▸ **Questions**:
**A)** According to the mailing-list post about Thrift JSON serialization, what kind of parser would make the size issue mitigable by parsing the entire document?
**B)** For which three types does the mailing-list post about Thrift JSON serialization say the work is "messier, and perhaps impossible"? List them all.

▸ **Excerpted text**:
*** Begin section ***
You are viewing a plain text version of this content. The canonical link for it is here.
Posted to dev@thrift.apache.org by Chet Murthy <mu...@gmail.com> on 2017/10/17 18:37:21 UTC

"iterated container types" and a nicer JSON wire protocol (1 of 2)

Folks,

[at the suggestion of a couple of committers, I'm sending this to the dev@
mailing-list.  It's a little involved, and I'll write a second note, with
even more detail.  Please skip if this is too much in the weeds, and with
my apologies for the details.  Really am looking for advice here ...]

TL;DR -- long note with details of issues I ran into.  Really, I'm looking
for whether this is hopeless and I should stop (which would be sad, b/c
things work for all but some special cases (explained below)).

Hey, I'm hacking away, implementing "nicer JSON serialization" (and the
metadata support for it) and have run into some issues.  I'm not sure if
the right way to ask about these is on the mailing-list (I guess,
"thrift-dev"?) or directly emailing you.  If it'd be better to just post to
the mailing-list, let me know, and I'll do so?

In any case, the first level of adding nicer JSON serialization was
smooth.  I'ts straightforward to make it work for structs.  But for
list/map/set, it's messier, and perhaps impossible.

There are two issues, one of which is mitigable, and the other perhaps
insurmountable given the current design of Thrift.  I thought I'd list
them, and if you could give your advice/judgment, I'd appreciate it greatly.

(1) Thrift assumes that containers serialize by writing (a) their SIZE and
(b) their ELEMENT TYPES.  Obviously if we want a pretty
(human-{writable,reable}) JSON format, that's a non-starter.  Nobody's
going to count map-entries when they're updating JSON documents.  Ditto
writing down element types.

  --> the (a) size issue is mitigable by using a JSON parser to parse the
entire document, and then the deserializer would walk the "DOM tree".  So
when readListBegin() is called, we can compute the length of the list.
*** End section ***
▸ **Given information**:
*** Begin section ***
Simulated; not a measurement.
{"formula": "Na14Ba14CaN6", "space_group": "Fm-3m", "property": "orbital make-up of the electronic states", "method": {"name": "r²SCAN, with Löwdin's projections of the states", "program": "our DFT code", "known_error": "In our tests on 61 crystals, our DFT code and VASP agreed within 0.05 eV on a centre and 1 point on a share nine times in ten, but another choice of orbitals often changes a share by 10 to 60% of itself, and typically moves a centre by 0.1 eV, or by 0.3 for an early metal's d and 0.7 for a metal's p."}, "notes": ["Our DFT code projects the states on free atoms' orbitals, made orthogonal by Löwdin's method, and our own script averages over energy, so counts and shares are approximate.", "A shell's centre is the mean energy of the middle 80% of its filled states, over all its element's atoms, and its marks are the means around their 10% and 90% points. Its count includes its share of the bonds, so a formally empty shell has one too.", "What a shell has below the lowest energy that is counted, as in the 2s bands of N, O and F, is left out, so its count can be short.", "Energies are from the Fermi level, and states are counted down to −12 eV, or −17 for Ba 5p. A shell may have gaps between its marks, so its centre is a mean and needn't be a level. Weight in a distant band can pull a mark far out, and the centre too.", "Densities of states are of both spins, and are converged to about 5%, except beside narrow peaks and in dips. Those at the Fermi level are averaged over about 0.1 eV, so beside a steep edge they take in its tail.", "The empty d shells of Ba and Ca are projected on for the shares, and not for the counts.", "The d shells of Ba and Ca are wide enough to take in part of the neighbours' states, so their weight at the Fermi level can be too high.", "These states are calculated without spin–orbit coupling, which would split Ba 5p."], "caution": "Some of these results are doubtful; see the notes after them.", "values": {"filled_shells": {"Ba 5p": {"electrons_per_atom": 6.0, "centre_eV": -14.16, "lower_mark_eV": -15.0, "upper_mark_eV": -13.2}, "N 2p": {"electrons_per_atom": 4.7, "centre_eV": -2.07, "lower_mark_eV": -2.5, "upper_mark_eV": -1.7}}, "states_at_the_fermi_level_per_eV_per_atom": 0.53, "mean_states_per_eV_per_atom_in_ranges_from_the_fermi_level": {"−1.5 to 0 eV": 0.37, "−0.3 to 0 eV": 0.41, "0 to 0.3 eV": 0.53, "0 to 1.5 eV": 0.85}, "shares_at_the_fermi_level_percent": {"Ba 5d": 34, "N 2p": 4, "the rest": 63}, "states_at_the_fermi_level_per_eV_per_atom_of_its_element": {"Ba 5d": 0.45, "Ca 3d": 0.018, "N 2p": 0.11}}, "structure": {"cell": {"a": 17.972}, "sites": [["Na", "24d", 0, 0.25, 0.25], ["Na", "32f", 0.3276, 0.3276, 0.3276], ["Ba", "24e", 0.2808, 0, 0], ["Ba", "32f", 0.1053, 0.1053, 0.1053], ["Ca", "4a", 0, 0, 0], ["N", "24e", 0.1429, 0, 0]], "relaxed_in": "r²SCAN", "starting_structure": "a calculated one from the Materials Project"}, "ground_state": {"method": "r²SCAN", "program": "our DFT code", "energy_above_hull_meV_per_atom": 0, "magnetic_order": "none"}, "notes_on_the_results": {"notes": ["Within 1.5 eV of the Fermi level the density of states, per eV and atom and averaged over about 0.1 eV, is highest (1.23) at +0.85 eV. Within 1.5 eV of the Fermi level it is lowest (0.25) at −1.00 eV.", "The rest of the states lies in shells that aren't named, such as most elements' outer s, or in no orbital, as between the atoms. At the Fermi level it is so large that the named shells are a poor description. Most metals' empty p shells aren't projected on, so their neighbours' counts and shares take in part of that weight."]}, "run_times": {"this_property": ["Our DFT code, r²SCAN single point with density of states, 2 runs (35 atoms, 4×4×4 k-mesh, 7×7×7 k-mesh for the density of states): 82 to 90 s each on 16 vCPUs (AMD EPYC).", "Of these, the runs added for the analysis of the shells (methods run: r²SCAN) used 22 vCPU-minutes.", "Of these, the runs added for the analysis of the Fermi level (methods run: r²SCAN) used 24 vCPU-minutes.", "A calculation may also rest on runs that weren't added for it."]}}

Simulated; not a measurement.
{"formula": "C14H10CoN8O2", "space_group": "C2/m", "property": "effective masses", "method": {"name": "r²SCAN+rVV10 without spin–orbit coupling or phonons, as the bare bands' conductivity masses, averaged over each edge's carriers at 300 K", "program": "The DFT code and BoltzTraP2 26.3.1", "known_error": "We have no test on magnets or on bands as narrow as its electrons' and holes', whose masses depend strongly on the functional, and whose real carriers often hop as small polarons."}, "notes": ["A carrier's mass is the harmonic mean over directions.", "The distance to the next band is the least at one k-point, among the states within 0.1 eV of the edge.", "The masses are averaged over magnetic domains.", "The moments are held in their order, which a real crystal may have lost at 300 K. Another order, even of nearly the same energy, can halve or double a heavy mass.", "Values are capped at 50 mₑ. A heavier mass is only rough, and the interpolation's noise can make it far too light.", "The remaining notes are on the crystal's structure and ground state.", "Without a U, the gap in r²SCAN+rVV10 of a compound with moments on an open d shell can be several times too narrow.", "r²SCAN+rVV10 can choose the wrong magnetic order, or give one to a crystal that really has none."], "caution": "Some of these results are doubtful; see the notes after them.", "values": {"electron_mass_mₑ": 23, "electron_masses_by_direction_mₑ": {"at 21° from [101]": 10, "along b": 36, "at 24° from c": "over 50"}, "electron_density_of_states_mass_mₑ": 11, "effective_density_of_conduction_states_at_300_K_per_cm3": 9.3e+20, "distance_to_the_next_conduction_band_of_its_spin_eV": 0.78, "hole_mass_mₑ": "over 50", "hole_masses_by_direction_mₑ": {"along b": 26, "along c": "over 50", "normal to the bc plane": "over 50"}, "hole_density_of_states_mass_mₑ": 13, "effective_density_of_valence_states_at_300_K_per_cm3": 1.1e+21, "distance_to_the_next_valence_band_of_its_spin_eV": 0.14}, "structure": {"cell": {"a": 17.162, "b": 7.239, "c": 6.576, "beta": 108.84}, "sites": [["Co", "2a", 0, 0, 0], ["C", "4i", 0.1392, 0, 0.5126], ["C", "4i", 0.1899, 0, 0.7241], ["C", "4i", 0.2552, 0, 0.3954], ["C", "4i", 0.2749, 0, 0.7725], ["C", "4i", 0.3073, 0, 0.6041], ["C", "8j", 0.0428, 0.3457, 0.7637], ["O", "4i", 0.1266, 0, 0.1482], ["N", "4i", 0.1722, 0, 0.3513], ["N", "4i", 0.4274, 0, 0.2792], ["N", "8j", 0.0195, 0.2012, 0.7977], ["H", "4i", 0.0729, 0, 0.4629], ["H", "4i", 0.1615, 0, 0.8494], ["H", "4i", 0.2755, 0, 0.2563], ["H", "4i", 0.3152, 0, 0.9375], ["H", "4i", 0.373, 0, 0.631]], "relaxed_in": "r²SCAN+rVV10", "starting_structure": "a measured one from the Crystallography Open Database"}, "ground_state": {"method": "r²SCAN+rVV10", "program": "dft", "energy_above_hull_meV_per_atom": 367, "magnetic_order": "antiferromagnetic"}, "notes_on_the_results": {"notes": ["Electrons: 10.2 mₑ at 21° from [101], 35.7 along b and 210 at 24° from c, with a harmonic mean of 22.9. Their density-of-states mass, with all bands and valleys, is 11.1 mₑ. At the edge's own wavevector, the next band of its spin lies 0.86 eV higher. Among the states within 0.1 eV of the edge, that vertical distance falls to about 0.78 eV.", "Holes: 26.0 mₑ along b, 79 along c and 1500 normal to the bc plane, with a harmonic mean of 58. Their density-of-states mass, with all bands and valleys, is 12.7 mₑ. At the edge's own wavevector, the next band of its spin lies 0.17 eV lower. Among the states within 0.1 eV of the edge, that vertical distance falls to about 0.14 eV.", "The gap of these bands, 1.59 eV, is well under HSE06's, 3.84, but HSE06 can overstate the gaps of such compounds, so either may be the nearer.", "The magnetic cell is twice as large as the crystal's primitive cell. That folds the bands, so the next band can be the same one, brought from another wavevector."]}, "run_times": {"this_property": ["r²SCAN+rVV10 single point with band energies, 5 runs (70 atoms, 64 k-points, spin-polarised): from 51 s (bands at 1 k-point) to 4.5 min (bands at 320 k-points) on 16 vCPUs (AMD EPYC), summing to 13 min.", "BoltzTraP2, band interpolation and Boltzmann transport (70 atoms, 6 bands, 86 irreducible k-points): 3 s on 4 vCPUs (AMD EPYC).", "Together these used 3.4 vCPU-hours."]}}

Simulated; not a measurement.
{"formula": "SrRuO3", "space_group": "C222_1", "property": "surface energy and work function", "of": {"face": "(1 1 0)", "termination": "Sr, with O at 0.21 Å beneath it as cut"}, "method": {"name": "r²SCAN on a slab", "program": "dft", "known_error": "In our r²SCAN tests on four faces of Fe and Ni, work functions were 0.25 to 1.0 eV too low, and Fe's mean surface energy matched measurement; other magnets' are untested."}, "notes": ["Those differ slightly, which adds to the error of any difference between the runs, and can by itself fail a check.", "The slab was started in the crystal's magnetic order, and no other was tried at the face.", "The surface stress is rough: in our test on one face of a metal, it went from 0.8 to 1.9 N/m with the mesh and the thickness.", "The moments are sizes, for each element's outermost atoms, however deep those lie. Each is within a sphere whose radius is about 0.4 of its atom's shortest bond, so a change in that bond at the face changes the value by that alone.", "The cut breaks 19.1 Sr–O (2.55 to 2.88 Å) and 3.8 Ru–O (1.99 Å) bonds per nm², besides 7.6 Sr–O (3.20 Å) contacts, for the two new faces together.", "The slab is bare and stoichiometric. A learned potential (PET-OMat) chose its cut and starting positions, from which r²SCAN relaxed it. A reconstruction may have been missed, and no other thickness was tried.", "The remaining notes are on the crystal's structure and ground state.", "Without a U, r²SCAN can turn an insulating oxide or halide with moments into a metal.", "r²SCAN can give a metal moments that are too large, or that the real one lacks, and can choose the wrong order."], "caution": "The crystal's structure or ground state is in some doubt; see the notes after the results.", "values": {"surface_energy_J_per_m2": 0.95, "work_function_eV": 3.06, "tensile_surface_stress_averaged_over_directions_N_per_m": -0.1, "outer_atoms_move_out_from_slab_middle_A": {"Sr": -0.33}, "moment_within_spheres_of_topmost_atoms_μB": {"Ru": 0.75}, "their_moment_within_spheres_in_the_crystal_μB": {"Ru": 0.87}}, "measured": ["Measured on SrRuO3 (Pnma): work function 5.3 eV (approximate value).", "Measured on SrRuO3 (perovskite, Pnma): work function 5.2 eV."], "structure": {"cell": {"a": 5.597, "b": 9.635, "c": 9.388}, "sites": [["Sr", "4a", 0.0328, 0, 0], ["Sr", "4b", 0, 0.3454, 0.25], ["Ru", "8c", 0.0365, 0.3309, 0.8828], ["O", "4a", 0.5765, 0, 0], ["O", "4b", 0, 0.8308, 0.25], ["O", "8c", 0.1731, 0.2492, 0.4723], ["O", "8c", 0.2368, 0.4104, 0.7231]], "relaxed_in": "r²SCAN", "starting_structure": "a calculated one from the Open Quantum Materials Database", "slab": {"atoms": 60, "thickness_A": 14.5, "surface_cell": {"a": 5.57, "b": 9.39, "gamma": 90.0}}}, "ground_state": {"method": "r²SCAN", "program": "dft", "energy_above_hull_meV_per_atom": 27, "magnetic_order": "antiferromagnetic"}, "notes_on_the_results": {"notes": ["The remaining notes are on the crystal's structure and ground state.", "The crystal lies 27 meV per atom above another structure of this formula, one from the Materials Project in space group Pnma.", "The ground state leaves out spin–orbit coupling, which is strong on Ru, and can change or remove the moments, and with them the order and any gap."]}, "run_times": {"this_property": ["The learned potential PET-OMat, first guess at the structure, which DFT may not use (20 atoms): 8 s on 4 vCPUs (Intel Xeon).", "The learned potential PET-OMat, screening and relaxations of candidate slabs, 3 runs (at most 96 atoms): from 72 s (1 face) to 5.0 min (12 faces) on 16 vCPUs (AMD EPYC), summing to 9.1 min.", "r²SCAN relaxation in a fixed cell, 3 runs (60 atoms, 28 k-points, spin-polarised, cell with vacuum): from 5.3 min (6 steps) to 7.2 min (8 steps) on 16 vCPUs (AMD EPYC), summing to 19 min.", "r²SCAN single point, 8 runs (spin-polarised): from 1.9 min (20 atoms, 700 k-points) to 8.8 min (60 atoms, 60 k-points, cell with vacuum) on 16 vCPUs (AMD EPYC), summing to 41 min.", "r²SCAN single point, 2 runs (80 atoms, 60 k-points, spin-polarised, cell with vacuum): 6.9 to 7.3 min each on 32 vCPUs (AMD EPYC).", "r²SCAN relaxation in a fixed cell, with its SCF unconverged (40 atoms, 49 k-points, spin-polarised, cell with vacuum): 14 min on 16 vCPUs (AMD EPYC).", "r²SCAN relaxation in a fixed cell (40 atoms, 49 k-points, spin-polarised, cell with vacuum, 18 steps): 2.1 h on 32 vCPUs (AMD EPYC).", "r²SCAN relaxation in a fixed cell, 2 runs (80 atoms, 28 k-points, spin-polarised, cell with vacuum): 2.5 h (11 steps) and 3.2 h (17 steps) on 16 vCPUs (AMD EPYC).", "Together these used 186 vCPU-hours.", "These runs were for 6 cuts of its faces together."]}}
*** End section ***
▸ **Responses per task**:
**A)** A JSON parser.

**B)**
- list
- map
- set